▶ [DIRECTIONS]: According to the automaticity text, at what number does the number line that students should use to calculate start?

Automaticity! Automaticity! Automaticity!

"Learn skills all the way to automaticity!"

Doug Lemov (Practice Perfect, 2012) points out, "The power of learning things by rote is that it allows you to do them with unconscious efficiency. ... It's all but impossible to have higher-order thinking without strongly established skills and lots of knowledge of facts." Rote learning does not get in the way of higher-order thinking, as some claim. In arithmetic, students should practice getting it right. "While failure may build character and tenacity, it's not good at building skills. ... Many types of higher-order thinking are in fact founded on and require rote learning," explains Lemov. Thus, practice getting things right!

[Comment: Einstein participated in oral drills to acquire basic math skills when he attended a Catholic elementary school just like the other students.]

Also, rote learning should not imply a lack of understanding. At first, a child's understanding is what I call a "number line" understanding, in which all consecutive numbers are equidistant and form a linear scale. Add 1 to get the next number (3 + 1 = 4 or n + 1 = n'), from left to right. This foundational understanding is not taught well. Also, students should use the number line, which starts at zero, to calculate. The number line shows that the 3 + 4 is actually 7. In fact, the number line is important mathematics, but I don't see it used much in elementary school. Once simple combinations have been calculated on the number line, all the combinations that make 5, the sums should be committed to flashcards for practice and retrieval. At first, stick to whole numbers.    8-24,25-21 

Learning Through Worked Examples

Sanjay Sarma (Grasp, 2020) explains, "One upshot is that whenever something clogs up working memory [any distraction], your all-around problem-solving abilities take a hit. ... Learning via worked examples instead of solving a problem for yourself is one potential way past such working-memory roadblocks. ... Overlearn certain facts, like the multiplication table, so that summoning up those facts during problem-solving becomes undemanding." Sarma points out the critical importance of learning through worked examples to solve problems and memorizing the multiplication table so as not to clog your working memory.  

  Elementary School Mathematics Priorities  

by Dr. W. Stephen Wilson, a Mathematician

The five building blocks for higher mathematics: 

1. Numbers
2. Place value system
3. Whole number operations (i.e., Standard Algorithms)

▶ [RAW DATA]:

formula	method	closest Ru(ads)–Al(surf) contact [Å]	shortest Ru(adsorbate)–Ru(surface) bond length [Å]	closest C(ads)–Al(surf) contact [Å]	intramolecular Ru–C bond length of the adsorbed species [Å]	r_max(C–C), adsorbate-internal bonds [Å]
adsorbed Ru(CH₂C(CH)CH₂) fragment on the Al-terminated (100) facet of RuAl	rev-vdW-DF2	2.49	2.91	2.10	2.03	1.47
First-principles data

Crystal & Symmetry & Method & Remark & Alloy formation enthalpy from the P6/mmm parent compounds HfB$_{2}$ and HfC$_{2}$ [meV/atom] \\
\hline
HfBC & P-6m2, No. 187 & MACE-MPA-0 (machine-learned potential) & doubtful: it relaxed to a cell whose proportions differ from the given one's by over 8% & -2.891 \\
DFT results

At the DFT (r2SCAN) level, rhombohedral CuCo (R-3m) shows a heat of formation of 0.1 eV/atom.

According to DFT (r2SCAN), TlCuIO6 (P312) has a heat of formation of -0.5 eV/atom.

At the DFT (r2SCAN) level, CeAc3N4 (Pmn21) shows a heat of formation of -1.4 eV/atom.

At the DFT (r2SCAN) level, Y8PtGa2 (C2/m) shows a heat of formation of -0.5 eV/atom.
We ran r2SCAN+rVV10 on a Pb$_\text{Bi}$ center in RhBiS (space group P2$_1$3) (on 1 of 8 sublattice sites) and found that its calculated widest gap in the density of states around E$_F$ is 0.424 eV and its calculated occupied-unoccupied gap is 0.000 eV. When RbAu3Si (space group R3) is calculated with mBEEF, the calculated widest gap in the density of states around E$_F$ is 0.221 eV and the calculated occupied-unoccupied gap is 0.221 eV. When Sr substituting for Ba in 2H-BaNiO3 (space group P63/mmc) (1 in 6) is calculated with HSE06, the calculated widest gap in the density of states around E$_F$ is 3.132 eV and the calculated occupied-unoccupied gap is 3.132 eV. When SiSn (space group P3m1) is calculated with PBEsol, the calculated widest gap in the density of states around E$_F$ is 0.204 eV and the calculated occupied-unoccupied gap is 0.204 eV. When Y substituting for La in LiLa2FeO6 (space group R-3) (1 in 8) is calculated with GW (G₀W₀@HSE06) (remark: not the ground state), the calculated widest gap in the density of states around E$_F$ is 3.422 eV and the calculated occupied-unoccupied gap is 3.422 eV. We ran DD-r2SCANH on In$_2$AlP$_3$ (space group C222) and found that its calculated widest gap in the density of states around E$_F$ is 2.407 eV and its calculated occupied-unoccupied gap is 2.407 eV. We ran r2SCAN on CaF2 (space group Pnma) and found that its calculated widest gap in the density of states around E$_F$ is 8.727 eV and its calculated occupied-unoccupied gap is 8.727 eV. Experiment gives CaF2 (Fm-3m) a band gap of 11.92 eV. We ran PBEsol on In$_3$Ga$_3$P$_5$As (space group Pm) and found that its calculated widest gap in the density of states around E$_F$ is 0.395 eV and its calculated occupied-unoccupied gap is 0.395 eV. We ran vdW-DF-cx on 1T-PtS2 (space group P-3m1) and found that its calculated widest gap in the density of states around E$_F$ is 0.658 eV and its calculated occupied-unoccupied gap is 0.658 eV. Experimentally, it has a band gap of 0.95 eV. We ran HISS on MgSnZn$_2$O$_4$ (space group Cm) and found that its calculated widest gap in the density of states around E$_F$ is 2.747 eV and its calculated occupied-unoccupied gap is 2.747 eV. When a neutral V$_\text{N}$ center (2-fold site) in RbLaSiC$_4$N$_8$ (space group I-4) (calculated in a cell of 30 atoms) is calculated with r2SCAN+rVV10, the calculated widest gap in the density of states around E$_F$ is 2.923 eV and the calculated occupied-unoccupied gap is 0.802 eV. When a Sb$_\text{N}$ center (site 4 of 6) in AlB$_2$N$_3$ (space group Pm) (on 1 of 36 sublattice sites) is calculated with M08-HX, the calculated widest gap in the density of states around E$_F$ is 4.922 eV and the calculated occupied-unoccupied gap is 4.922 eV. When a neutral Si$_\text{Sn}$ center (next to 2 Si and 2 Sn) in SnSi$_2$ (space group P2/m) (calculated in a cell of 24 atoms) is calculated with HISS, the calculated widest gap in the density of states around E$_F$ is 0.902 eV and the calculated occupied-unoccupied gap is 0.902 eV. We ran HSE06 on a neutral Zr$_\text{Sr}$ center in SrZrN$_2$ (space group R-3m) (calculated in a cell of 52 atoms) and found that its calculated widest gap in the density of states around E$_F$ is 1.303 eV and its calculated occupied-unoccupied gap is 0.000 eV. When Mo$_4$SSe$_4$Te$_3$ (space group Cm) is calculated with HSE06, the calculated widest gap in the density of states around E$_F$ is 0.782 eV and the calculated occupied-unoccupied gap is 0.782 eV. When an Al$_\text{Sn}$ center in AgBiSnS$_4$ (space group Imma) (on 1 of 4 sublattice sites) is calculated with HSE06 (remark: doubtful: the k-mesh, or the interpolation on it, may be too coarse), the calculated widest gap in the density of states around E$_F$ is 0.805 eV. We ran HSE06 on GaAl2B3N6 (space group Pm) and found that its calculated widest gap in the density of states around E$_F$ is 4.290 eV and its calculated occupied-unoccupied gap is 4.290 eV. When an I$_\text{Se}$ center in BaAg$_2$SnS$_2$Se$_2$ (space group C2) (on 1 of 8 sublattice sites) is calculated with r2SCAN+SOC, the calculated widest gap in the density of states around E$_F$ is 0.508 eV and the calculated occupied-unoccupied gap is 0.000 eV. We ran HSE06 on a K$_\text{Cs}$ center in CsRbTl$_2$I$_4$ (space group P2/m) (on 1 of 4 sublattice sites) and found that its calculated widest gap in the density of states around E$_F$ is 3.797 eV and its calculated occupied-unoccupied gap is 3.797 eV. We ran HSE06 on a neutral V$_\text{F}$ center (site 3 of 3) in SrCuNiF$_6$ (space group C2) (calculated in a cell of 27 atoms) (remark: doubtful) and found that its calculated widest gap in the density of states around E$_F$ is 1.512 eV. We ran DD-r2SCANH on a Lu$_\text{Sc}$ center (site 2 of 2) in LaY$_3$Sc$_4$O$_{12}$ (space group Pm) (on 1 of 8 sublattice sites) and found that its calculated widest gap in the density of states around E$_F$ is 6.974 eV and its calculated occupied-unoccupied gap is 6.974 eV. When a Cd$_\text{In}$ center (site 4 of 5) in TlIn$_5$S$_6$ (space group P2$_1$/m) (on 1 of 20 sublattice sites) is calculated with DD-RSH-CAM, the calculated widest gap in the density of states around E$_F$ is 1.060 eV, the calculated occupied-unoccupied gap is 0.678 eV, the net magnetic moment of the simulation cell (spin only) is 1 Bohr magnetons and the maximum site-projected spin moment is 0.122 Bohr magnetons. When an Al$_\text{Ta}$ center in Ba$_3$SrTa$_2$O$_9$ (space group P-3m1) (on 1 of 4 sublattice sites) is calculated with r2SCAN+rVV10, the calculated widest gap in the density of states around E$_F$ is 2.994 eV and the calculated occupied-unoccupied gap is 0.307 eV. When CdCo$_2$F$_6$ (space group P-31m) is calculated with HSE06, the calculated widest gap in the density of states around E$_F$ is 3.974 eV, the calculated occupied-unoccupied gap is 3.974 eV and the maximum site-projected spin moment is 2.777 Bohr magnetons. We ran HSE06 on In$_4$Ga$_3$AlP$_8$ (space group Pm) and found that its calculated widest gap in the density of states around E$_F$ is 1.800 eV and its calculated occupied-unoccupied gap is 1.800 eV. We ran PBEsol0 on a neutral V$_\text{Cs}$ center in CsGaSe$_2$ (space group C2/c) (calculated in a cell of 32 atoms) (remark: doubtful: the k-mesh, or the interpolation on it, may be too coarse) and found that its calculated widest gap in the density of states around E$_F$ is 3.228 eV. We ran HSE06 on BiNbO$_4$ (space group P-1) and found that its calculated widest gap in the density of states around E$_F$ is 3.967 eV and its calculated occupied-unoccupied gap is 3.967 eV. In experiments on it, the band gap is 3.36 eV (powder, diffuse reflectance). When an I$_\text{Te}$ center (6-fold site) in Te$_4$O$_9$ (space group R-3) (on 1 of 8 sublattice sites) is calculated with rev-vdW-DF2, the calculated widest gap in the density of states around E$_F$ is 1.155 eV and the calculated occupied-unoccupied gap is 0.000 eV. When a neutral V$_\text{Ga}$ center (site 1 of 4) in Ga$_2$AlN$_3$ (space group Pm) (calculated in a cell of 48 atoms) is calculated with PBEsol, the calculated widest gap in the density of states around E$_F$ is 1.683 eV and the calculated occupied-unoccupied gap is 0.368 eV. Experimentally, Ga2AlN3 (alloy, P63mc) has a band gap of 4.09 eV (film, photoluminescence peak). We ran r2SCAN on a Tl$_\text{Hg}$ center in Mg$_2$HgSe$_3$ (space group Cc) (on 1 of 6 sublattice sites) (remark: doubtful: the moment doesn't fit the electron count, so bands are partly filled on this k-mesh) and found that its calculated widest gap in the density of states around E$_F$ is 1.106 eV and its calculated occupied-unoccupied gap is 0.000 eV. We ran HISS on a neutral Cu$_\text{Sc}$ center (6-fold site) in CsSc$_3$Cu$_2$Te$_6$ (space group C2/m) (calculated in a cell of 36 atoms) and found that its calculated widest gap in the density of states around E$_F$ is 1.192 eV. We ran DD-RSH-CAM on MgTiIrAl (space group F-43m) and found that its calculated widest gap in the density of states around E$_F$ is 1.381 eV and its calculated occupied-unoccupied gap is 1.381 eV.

▶ [ANSWER TO THIS TASK]: Zero.